Who Decides the Land is Sacred?
Who Decides the Land is Sacred? 2017 |
As this is my first blog/entry I'll start with a brief intro. I'm an artist working across a broad range of processes, mediums and modes (you can see my work at aureolestudios.com) who also has a deep love of visual (concrete) poetry. This blog will not feature my own work per se (well, for the most part) but will feature the works of visual poets whose efforts I've been inspired to appropriate/hijack/hack and respond to. Using Adobe Photoshop I re-visualize their texts using basic digital stop-motion movement, the results are infinitely (usually) looping animations.
I've been riffing on what I call a .gif economy for three years now and have a backlog of these works that I will share once a week or so and will intersperse these posts with new animations as they are made along with a few thoughts, ruminations and ramblings (or not) on the process and purpose at hand.

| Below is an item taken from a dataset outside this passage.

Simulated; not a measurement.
{"formula": "Y2Mo4O15", "space_group": "P2_1/c", "property": "Raman spectrum", "method": {"name": "harmonic modes at Γ, from force constants, Born charges and Raman tensors by perturbation theory in r²SCAN, with Placzek's formula for a powder's areas at 532 nm and 300 K, off resonance", "program": "The DFT code, with our own scripts for the modes, their symmetries and their areas", "known_error": "In our tests on 40 insulators, half of 110 measured Raman lines were met within 1.4%, and nine in ten within 7%; the line of largest area was the one that is measured strongest in 8 of 10 crystals (whose spectra we took from memory), and no efficiency was set against a measured one."}, "notes": ["Strongest means of largest area. Widths aren't calculated, and a narrow line may stand taller.", "Only a few kinds of bond are examined in naming a mode's motion, so it may also stretch others.", "The remaining notes are on the crystal's structure and ground state.", "In a wide-gap oxide of Ti, V, Nb, Ta, Mo or W, the gap in r²SCAN is typically 0 to 15% below the measured edge of absorption, by our tests."], "values": {"lines_allowed_by_symmetry": 60, "strongest_line_cm-1": 971, "strongest_line_percent_of_area": 27, "strongest_line_efficiency_1e-9_per_cm_per_sr": 310, "total_efficiency_1e-9_per_cm_per_sr": 1100, "lines": [{"frequency_cm-1": 61, "symmetry": "Bg", "area_percent_of_strongest": 4, "kinetic_energy_and_motion": "O 40%, Mo 35%, Y 25%"}, {"frequency_cm-1": 70, "symmetry": "Ag", "area_percent_of_strongest": 1, "kinetic_energy_and_motion": "Mo 51%, O 38%; turns Mo₂O₇ groups"}, {"frequency_cm-1": 72, "symmetry": "Ag", "area_percent_of_strongest": 6, "kinetic_energy_and_motion": "Mo 47%, O 36%, Y 17%; shifts MoO₄ groups"}, {"frequency_cm-1": 84, "symmetry": "Bg", "area_percent_of_strongest": 1, "kinetic_energy_and_motion": "O 53%, Mo 46%; shifts MoO₄ groups"}, {"frequency_cm-1": 95, "symmetry": "Bg", "area_percent_of_strongest": "<1", "kinetic_energy_and_motion": "Mo 41%, O 38%, Y 21%"}, {"frequency_cm-1": 99, "symmetry": "Ag", "area_percent_of_strongest": "<1", "kinetic_energy_and_motion": "Mo 47%, O 37%, Y 15%"}, {"frequency_cm-1": 105, "symmetry": "Ag", "area_percent_of_strongest": "<1", "kinetic_energy_and_motion": "O 46%, Y 33%, Mo 21%"}, {"frequency_cm-1": 109, "symmetry": "Bg", "area_percent_of_strongest": "<1", "kinetic_energy_and_motion": "O 58%, Mo 23%, Y 20%"}, {"frequency_cm-1": 111, "symmetry": "Ag", "area_percent_of_strongest": 5, "kinetic_energy_and_motion": "O 50%, Mo 42%"}, {"frequency_cm-1": 120, "symmetry": "Bg", "area_percent_of_strongest": "<1", "kinetic_energy_and_motion": "Mo 48%, O 47%"}, {"frequency_cm-1": 121, "symmetry": "Ag", "area_percent_of_strongest": 3, "kinetic_energy_and_motion": "O 74%, Y 17%; turns MoO₄ groups"}, {"frequency_cm-1": 136, "symmetry": "Bg", "area_percent_of_strongest": 2, "kinetic_energy_and_motion": "O 88%"}, {"frequency_cm-1": 139, "symmetry": "Ag", "area_percent_of_strongest": 2, "kinetic_energy_and_motion": "O 54%, Mo 41%"}, {"frequency_cm-1": 147, "symmetry": "Bg", "area_percent_of_strongest": 3, "kinetic_energy_and_motion": "O 60%, Mo 37%"}, {"frequency_cm-1": 157, "symmetry": "Bg", "area_percent_of_strongest": "<1", "kinetic_energy_and_motion": "O 45%, Mo 30%, Y 25%"}, {"frequency_cm-1": 167, "symmetry": "Bg", "area_percent_of_strongest": "<1", "kinetic_energy_and_motion": "Y 58%, O 30%"}, {"frequency_cm-1": 175, "symmetry": "Ag", "area_percent_of_strongest": 1, "kinetic_energy_and_motion": "Y 62%, O 29%"}, {"frequency_cm-1": 179, "symmetry": "Ag", "area_percent_of_strongest": "<1", "kinetic_energy_and_motion": "O 43%, Y 36%, Mo 20%"}, {"frequency_cm-1": 187, "symmetry": "Ag", "area_percent_of_strongest": 1, "kinetic_energy_and_motion": "O 78%, Y 18%"}, {"frequency_cm-1": 199, "symmetry": "Bg", "area_percent_of_strongest": 1, "kinetic_energy_and_motion": "O 69%, Y 18%"}, {"frequency_cm-1": 205, "symmetry": "Ag", "area_percent_of_strongest": 7, "kinetic_energy_and_motion": "O 71%, Y 20%; turns MoO₄ groups"}, {"frequency_cm-1": 215, "symmetry": "Bg", "area_percent_of_strongest": "<1", "kinetic_energy_and_motion": "Y 49%, O 33%, Mo 17%"}, {"frequency_cm-1": 227, "symmetry": "Ag", "area_percent_of_strongest": 6, "kinetic_energy_and_motion": "O 63%, Mo 29%; bends Mo₂O₇ groups"}, {"frequency_cm-1": 227, "symmetry": "Bg", "area_percent_of_strongest": "<1", "kinetic_energy_and_motion": "O 66%, Mo 28%; bends Mo₂O₇ groups"}, {"frequency_cm-1": 246, "symmetry": "Ag", "area_percent_of_strongest": 3, "kinetic_energy_and_motion": "O 85%; bends Mo₂O₇ groups"}, {"frequency_cm-1": 252, "symmetry": "Bg", "area_percent_of_strongest": 4, "kinetic_energy_and_motion": "O 68%, Y 26%"}, {"frequency_cm-1": 255, "symmetry": "Ag", "area_percent_of_strongest": 5, "kinetic_energy_and_motion": "O 53%, Y 28%, Mo 20%; stretches Y–O"}, {"frequency_cm-1": 265, "symmetry": "Bg", "area_percent_of_strongest": 3, "kinetic_energy_and_motion": "O 69%, Mo 23%"}, {"frequency_cm-1": 274, "symmetry": "Ag", "area_percent_of_strongest": 5, "kinetic_energy_and_motion": "O 81%, Mo 16%; bends Mo₂O₇ groups"}, {"frequency_cm-1": 292, "symmetry": "Bg", "area_percent_of_strongest": 5, "kinetic_energy_and_motion": "O 70%, Mo 16%"}, {"frequency_cm-1": 302, "symmetry": "Ag", "area_percent_of_strongest": 7, "kinetic_energy_and_motion": "O 75%, Mo 22%; bends MoO₄ groups"}, {"frequency_cm-1": 308, "symmetry": "Bg", "area_percent_of_strongest": 5, "kinetic_energy_and_motion": "O 84%"}, {"frequency_cm-1": 323, "symmetry": "Ag", "area_percent_of_strongest": 10, "kinetic_energy_and_motion": "O 95%; bends MoO₄ groups"}, {"frequency_cm-1": 323, "symmetry": "Bg", "area_percent_of_strongest": 2, "kinetic_energy_and_motion": "O 90%; bends MoO₄ groups"}, {"frequency_cm-1": 324, "symmetry": "Ag", "area_percent_of_strongest": 5, "kinetic_energy_and_motion": "O 83%, Mo 16%; bends MoO₄ groups"}, {"frequency_cm-1": 329, "symmetry": "Bg", "area_percent_of_strongest": "<1", "kinetic_energy_and_motion": "O 88%; bends MoO₄ groups"}, {"frequency_cm-1": 344, "symmetry": "Bg", "area_percent_of_strongest": 11, "kinetic_energy_and_motion": "O 88%; bends MoO₄ groups"}, {"frequency_cm-1": 346, "symmetry": "Ag", "area_percent_of_strongest": 4, "kinetic_energy_and_motion": "O 89%; bends MoO₄ groups"}, {"frequency_cm-1": 354, "symmetry": "Ag", "area_percent_of_strongest": 15, "kinetic_energy_and_motion": "O 92%; bends MoO₄ groups"}, {"frequency_cm-1": 361, "symmetry": "Bg", "area_percent_of_strongest": 3, "kinetic_energy_and_motion": "O 86%; bends MoO₄ groups"}, {"frequency_cm-1": 370, "symmetry": "Ag", "area_percent_of_strongest": 13, "kinetic_energy_and_motion": "O 84%"}, {"frequency_cm-1": 378, "symmetry": "Bg", "area_percent_of_strongest": "<1", "kinetic_energy_and_motion": "O 77%, Mo 22%"}, {"frequency_cm-1": 397, "symmetry": "Bg", "area_percent_of_strongest": 18, "kinetic_energy_and_motion": "O 93%"}, {"frequency_cm-1": 402, "symmetry": "Ag", "area_percent_of_strongest": 6, "kinetic_energy_and_motion": "O 94%; bends Mo₂O₇ groups"}, {"frequency_cm-1": 412, "symmetry": "Ag", "area_percent_of_strongest": 5, "kinetic_energy_and_motion": "O 58%, Mo 42%"}, {"frequency_cm-1": 427, "symmetry": "Bg", "area_percent_of_strongest": 1, "kinetic_energy_and_motion": "O 63%, Mo 34%"}, {"frequency_cm-1": 794, "symmetry": "Ag", "area_percent_of_strongest": 11, "kinetic_energy_and_motion": "O 80%, Mo 20%; stretches Mo–O antisymmetrically"}, {"frequency_cm-1": 802, "symmetry": "Bg", "area_percent_of_strongest": 8, "kinetic_energy_and_motion": "O 80%, Mo 20%; stretches Mo–O antisymmetrically"}, {"frequency_cm-1": 822, "symmetry": "Ag", "area_percent_of_strongest": 3, "kinetic_energy_and_motion": "O 79%, Mo 21%; stretches Mo–O antisymmetrically"}, {"frequency_cm-1": 841, "symmetry": "Bg", "area_percent_of_strongest": 10, "kinetic_energy_and_motion": "O 80%, Mo 20%; stretches Mo–O antisymmetrically"}, {"frequency_cm-1": 845, "symmetry": "Bg", "area_percent_of_strongest": 21, "kinetic_energy_and_motion": "O 80%, Mo 20%; stretches Mo–O antisymmetrically"}, {"frequency_cm-1": 846, "symmetry": "Ag", "area_percent_of_strongest": 11, "kinetic_energy_and_motion": "O 78%, Mo 21%; stretches Mo–O antisymmetrically"}, {"frequency_cm-1": 850, "symmetry": "Ag", "area_percent_of_strongest": 7, "kinetic_energy_and_motion": "O 80%, Mo 20%; stretches Mo–O antisymmetrically"}, {"frequency_cm-1": 865, "symmetry": "Bg", "area_percent_of_strongest": 1, "kinetic_energy_and_motion": "O 81%, Mo 19%; stretches Mo–O antisymmetrically"}, {"frequency_cm-1": 870, "symmetry": "Ag", "area_percent_of_strongest": 9, "kinetic_energy_and_motion": "O 81%, Mo 18%; stretches Mo–O antisymmetrically"}, {"frequency_cm-1": 951, "symmetry": "Bg", "area_percent_of_strongest": "<1", "kinetic_energy_and_motion": "O 93%; stretches Mo–O"}, {"frequency_cm-1": 956, "symmetry": "Bg", "area_percent_of_strongest": 1, "kinetic_energy_and_motion": "O 96%; stretches Mo–O symmetrically"}, {"frequency_cm-1": 957, "symmetry": "Ag", "area_percent_of_strongest": 4, "kinetic_energy_and_motion": "O 97%; stretches Mo–O symmetrically"}, {"frequency_cm-1": 971, "symmetry": "Ag", "area_percent_of_strongest": 100, "kinetic_energy_and_motion": "O 96%; stretches Mo–O symmetrically"}, {"frequency_cm-1": 985, "symmetry": "Bg", "area_percent_of_strongest": 2, "kinetic_energy_and_motion": "O 86%; stretches Mo–O antisymmetrically"}], "optical_modes_by_where_symmetry_allows_them": {"Raman": "30Ag + 30Bg", "infrared": "32Au + 31Bu"}, "mean_electronic_permittivity": 3.41}, "structure": {"cell": {"a": 6.818, "b": 9.605, "c": 10.587, "beta": 105.27}, "sites": [["Y", "4e", 0.2892, 0.0231, 0.7246], ["Mo", "4e", 0.1196, 0.0962, 0.1551], ["Mo", "4e", 0.4195, 0.7435, 0.9893], ["O", "2a", 0, 0, 0], ["O", "4e", 0.0523, 0.0292, 0.2914], ["O", "4e", 0.1108, 0.2227, 0.6461], ["O", "4e", 0.2557, 0.6352, 0.3843], ["O", "4e", 0.2814, 0.6529, 0.0821], ["O", "4e", 0.3767, 0.0567, 0.1812], ["O", "4e", 0.3802, 0.168, 0.9006], ["O", "4e", 0.4791, 0.1266, 0.6039]], "relaxed_in": "r²SCAN", "starting_structure": "a measured one from the Crystallography Open Database"}, "ground_state": {"method": "r²SCAN", "program": "dft", "energy_above_hull_meV_per_atom": 0, "magnetic_order": "none"}, "notes_on_the_results": {"notes": ["In the vibration at 971 cm⁻¹, with the largest move of an atom taken as 0.1 Å, the first-order changes of length include −0.02 to +0.11 Å for Mo–O (1.74 to 1.87 Å long, and changing most at 1.74) and −0.09 to −0.03 Å for Y–O (2.26 to 2.36 Å long, and changing most at 2.27).", "For the three strongest lines, the sites with at least 15% of the kinetic energy are: O3 (22%), O8 (18%) and O6 (16%) in the Ag line at 971 cm⁻¹; O5 (47%) and Mo2 (16%) in the Bg line at 845 cm⁻¹; O4 (30%), O3 (28%) and O6 (16%) in the Bg line at 397 cm⁻¹. An element's sites are numbered in the structure's order.", "A separate calculation of its harmonic spectrum, by frozen waves, found no imaginary mode at its own wavevectors."]}, "run_times": {"this_property": ["r²SCAN DFPT Γ-point phonons, permittivity and Born charges with their ground state (42 atoms, 20 k-points, further k-points of its own for the field's response): 2.8 min on 16 vCPUs (AMD EPYC).", "r²SCAN DFPT Raman tensors and χ⁽²⁾ with their ground state (42 atoms, 12 k-points, further k-points of its own for the field's response): 86 s on 16 vCPUs (AMD EPYC).", "Together these used 68 vCPU-minutes."]}}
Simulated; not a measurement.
{"property": "segregation of a dopant, solute or vacancy to a planar fault", "host": "Pt", "host_structure": "fcc", "fault": "intrinsic stacking fault on (1 1 1)", "guest": "Te on a site of Pt", "series": ["Guests on sites of Pt at the intrinsic stacking fault on (1 1 1) in fcc Pt"], "definition": "A segregation energy is that of the cell with the guest at a site, less that with it at the reference, 12.6 Å from the fault's middle. A negative one means that the fault binds the guest.", "method": "r²SCAN, with plane waves and PAW, in a fixed periodic cell of 132 sites, in which the faults lie 25 Å apart and the guest 9.7 Å from its images. The learned potential PET-MAD, which knows no charge, relaxed 15 starts, with the guest or its neighbours pushed off each site. r²SCAN relaxed every atom, from each ideal site, keeping each start's symmetry. The plane waves faded out smoothly about a cutoff of 570 eV, with Gaussian smearing of 0.2 eV, and energies are taken to zero width. It was relaxed on 4×4×1 k-points, and its energy is on 7×7×2. The DFT code's search for lower electronic states ran on each final structure, on the coarser mesh, and included magnetic ones. PBEsol and RPBE repeated the main sites as single points on r²SCAN's structures, at 330 and 330 eV. The structures were scaled by 0.994 for PBEsol and 1.013 for RPBE, which brings the pure host to that functional's own volume. There is no spin–orbit coupling, and no vibration or temperature. Neighbours are listed out to 3.40 Å, or to 1.22 times the nearest one's distance if that is more.", "known_errors": "No segregation energy has been checked directly. The changes that they imply in an intrinsic fault's energy missed their check against four measured alloys of Cu and Ag, with 5 to 10% of solute: all fell, as measured, but the median error was 75% (8 mJ/m²), and the three of Cu fell too far. Wider or longer cells, or denser k-meshes, moved the energies of ten substitutional solutes in nonmagnetic elemental metals by 0.005 eV (5%) on average, and at most by 0.02. Larger cells weren't tried in compounds. A search with three times the starts and no symmetry changed one of 13 cases drawn at random, none of them an interstitial, by over 0.01 eV. That was Ni in TiN, by 0.06, which can leave its site in several directions. A metal's expansion is an estimate, corrected by the finer mesh's stress and a guessed stiffness, and can differ by 0.05 Å from its relaxed structure's.", "segregation_energy_on_the_site_nearest_the_fault's_middle_eV": {"r2SCAN": -0.297, "PBEsol": -0.298, "RPBE": -0.273}, "agreement": "The methods agree on the sign. They span 0.025, or 9% of their mean size.", "sites": [{"height_ang": -1.17, "segregation_energy_eV": {"r2SCAN": -0.297, "PBEsol": -0.298, "RPBE": -0.273}, "r2SCAN": {"without_the_guest": {"stacking": "hexagonal", "neighbours_ang": "6 Pt at 2.787, 3 Pt at 2.806, 3 Pt at 2.832", "bader_charge_e": -0.01}, "neighbours_ang": "6 Pt at 2.821, 3 Pt at 2.842, 3 Pt at 2.860", "move_off_the_site_ang": 0.05, "bader_charge_e": 0.82, "segregation_on_the_coarser_mesh_eV": -0.263}}, {"height_ang": -3.46, "segregation_energy_eV": {"r2SCAN": -0.147, "PBEsol": -0.149, "RPBE": -0.138}, "r2SCAN": {"without_the_guest": {"stacking": "cubic", "neighbours_ang": "3 Pt at 2.781, 6 Pt at 2.787, 3 Pt at 2.806", "bader_charge_e": 0.01}, "neighbours_ang": "3 Pt at 2.800, 6 Pt at 2.811, 3 Pt at 2.872", "move_off_the_site_ang": 0.09, "bader_charge_e": 0.85, "segregation_on_the_coarser_mesh_eV": -0.137}}, {"height_ang": -5.73, "segregation_energy_eV": {"r2SCAN": 0.014}, "r2SCAN": {"without_the_guest": {"stacking": "cubic", "neighbours_ang": "6 Pt at 2.783, 6 Pt at 2.787", "bader_charge_e": 0.0}, "neighbours_ang": "3 Pt at 2.801, 6 Pt at 2.808, 3 Pt at 2.832", "move_off_the_site_ang": 0.02, "bader_charge_e": 0.86, "segregation_on_the_coarser_mesh_eV": -0.01}}, {"height_ang": -10.28, "segregation_energy_eV": {"r2SCAN": 0.005}, "r2SCAN": {"without_the_guest": {"stacking": "cubic", "neighbours_ang": "12 Pt at 2.787", "bader_charge_e": 0.0}, "neighbours_ang": "6 Pt at 2.809, 6 Pt at 2.822", "move_off_the_site_ang": 0.0, "bader_charge_e": 0.84, "segregation_on_the_coarser_mesh_eV": 0.001}}, {"height_ang": -12.56, "role": "the reference", "stands_at_eV": 0.0, "r2SCAN": {"without_the_guest": {"stacking": "cubic", "neighbours_ang": "12 Pt at 2.787", "bader_charge_e": 0.0}, "neighbours_ang": "6 Pt at 2.809, 6 Pt at 2.822", "move_off_the_site_ang": 0.0, "bader_charge_e": 0.85}}], "change_in_the_fault's_energy_for_each_percent_of_those_sites_mJ_per_m2": {"about": "It's an estimate for dilute guests spread at random, with no segregation. One part sums the energies on the 6 atomic planes of Pt nearest the fault, and is uncertain by about 0.7, from the reference alone. The other is from the fault's own stress, as each per cent changes the lattice by +0.13%, taken as alike along all axes.", "r2SCAN": -15.2, "its_parts": {"from_the_sites": -20.5, "from_the_lattice": 5.3}}, "relaxation_volume_at_the_reference_from_the_cell's_pressure_r2SCAN_ang3": 6.0, "clean_fault_r2SCAN": {"energy_mJ_per_m2": 336, "expansion_along_the_normal_ang": 0.08, "volume_for_each_site_ang3": 15.36}, "perfect_crystal_r2SCAN": {"space_group": "Fm-3m (225)", "unstrained_cell_to_which_the_indices_refer": {"a_ang": 3.942, "b_ang": 3.942, "c_ang": 3.942, "alpha": 90.0, "beta": 90.0, "gamma": 90.0}, "bulk_modulus_at_fixed_shape_and_sites_GPa": 271}, "structures_r2SCAN": {"about": "The atoms are those nearest the guest, in Å from it, with z along the fault's normal.", "cell_ang": [[8.361, -4.827, 0.0], [0.0, 9.655, 0.0], [0.0, 0.0, 25.116]], "at_a_height_of_-1.17_ang": ["Te 0.000 0.000 0.000", "Pt 1.409 2.443 -0.045", "Pt 2.820 -0.001 -0.045", "Pt -1.411 -2.442 -0.045", "Pt 1.411 -2.442 -0.045", "Pt -2.820 -0.001 -0.045", "Pt -1.409 2.443 -0.045", "Pt 1.429 0.825 2.313", "Pt 0.000 -1.650 2.313", "Pt -1.429 0.825 2.313", "Pt 1.405 0.811 -2.356", "Pt 0.000 -1.622 -2.356", "Pt -1.405 0.811 -2.356", "Pt -2.763 -1.595 2.287", "Pt 2.763 -1.595 2.287", "Pt 0.000 3.191 2.287", "Pt -2.786 -1.608 -2.353", "Pt 2.786 -1.608 -2.353", "Pt 0.000 3.217 -2.353", "Pt 0.000 0.000 4.598", "Pt 4.176 2.411 -0.053", "Pt 0.000 -4.822 -0.053", "Pt -4.176 2.411 -0.053", "Pt 1.389 -4.052 2.292", "Pt -2.814 3.229 2.292", "Pt 1.393 -4.027 -2.362", "Pt -2.791 3.220 -2.362", "Pt -1.392 -0.803 -4.622", "Pt 0.000 1.607 -4.622", "Pt 1.392 -0.803 -4.622"], "at_the_reference": ["Te 0.000 0.000 0.000", "Pt 1.405 2.433 0.000", "Pt 2.809 0.000 0.000", "Pt -1.405 -2.433 0.000", "Pt 1.405 -2.433 0.000", "Pt -2.809 0.000 0.000", "Pt -1.405 2.433 0.000", "Pt 1.408 0.813 -2.306", "Pt -1.408 -0.813 2.306", "Pt 1.408 -0.813 2.306", "Pt 0.000 -1.625 -2.306", "Pt 0.000 1.625 2.306", "Pt -1.408 0.813 -2.306", "Pt 2.788 1.610 2.288", "Pt -2.788 -1.610 -2.288", "Pt 0.000 -3.219 2.288", "Pt 2.788 -1.610 -2.288", "Pt -2.788 1.610 2.288", "Pt 0.000 3.219 -2.288", "Pt 0.000 -4.827 0.000", "Pt 4.181 -2.414 0.000", "Pt 2.790 -3.221 2.288", "Pt 1.395 -4.027 -2.288", "Pt -1.395 4.027 2.288", "Pt -2.790 3.221 -2.288", "Pt 1.394 0.805 4.572", "Pt -1.394 -0.805 -4.572", "Pt 0.000 -1.610 4.572", "Pt 1.394 -0.805 -4.572", "Pt -1.394 0.805 4.572"]}, "run_times": ["r²SCAN relaxation of the perfect crystal, in the DFT code (1 atoms): 16 s on 8 vCPUs (AMD EPYC).", "r²SCAN relaxation of a fault, with single points of it and of the perfect crystal, in the DFT code (11 atoms): 445 s on 16 vCPUs (AMD EPYC).", "a search of a guest's sites and forms on the learned potential PET-MAD (132 atoms): 48 s on 16 vCPUs (Intel Xeon).", "r²SCAN runs of the wide cell without a guest, in the DFT code, 2 runs (132 atoms): 85 to 540 s each on 16 vCPUs (AMD EPYC).", "r²SCAN relaxation and single point of a guest at one site, in the DFT code, 5 runs (132 atoms): 1,066 to 3,285 s each on 16 vCPUs (AMD EPYC, Intel Xeon).", "PBEsol search for the perfect crystal's volume, in the DFT code (1 atoms): 5 s on 8 vCPUs (AMD EPYC).", "PBEsol single points on r²SCAN's structures, in the DFT code, 3 runs (132 atoms): 295 to 1,042 s each on 16 vCPUs (AMD EPYC, Intel Xeon).", "RPBE search for the perfect crystal's volume, in the DFT code (1 atoms): 5 s on 8 vCPUs (AMD EPYC).", "RPBE single points on r²SCAN's structures, in the DFT code, 3 runs (132 atoms): 342 to 987 s each on 16 vCPUs (AMD EPYC, Intel Xeon)."]}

For my first post I've decided to share an "original" work of titled Who Decides the Land is Sacred? 2017. It was inspired by Nisga'a poet Jordan Abel's Cartography 12 and the ongoing conflicts between Indigneous peoples, oil companies and animal rights groups over land and animal rights (as well as the recurring tensions in the Shorthills Park in the Niagara Region). The moving line in the image was harvested from a Vancouver Sun article headline on the Supreme Court of Canada case Ktunaxa Nation versus British Columbia in which the SCC ruled against the Indigenous group.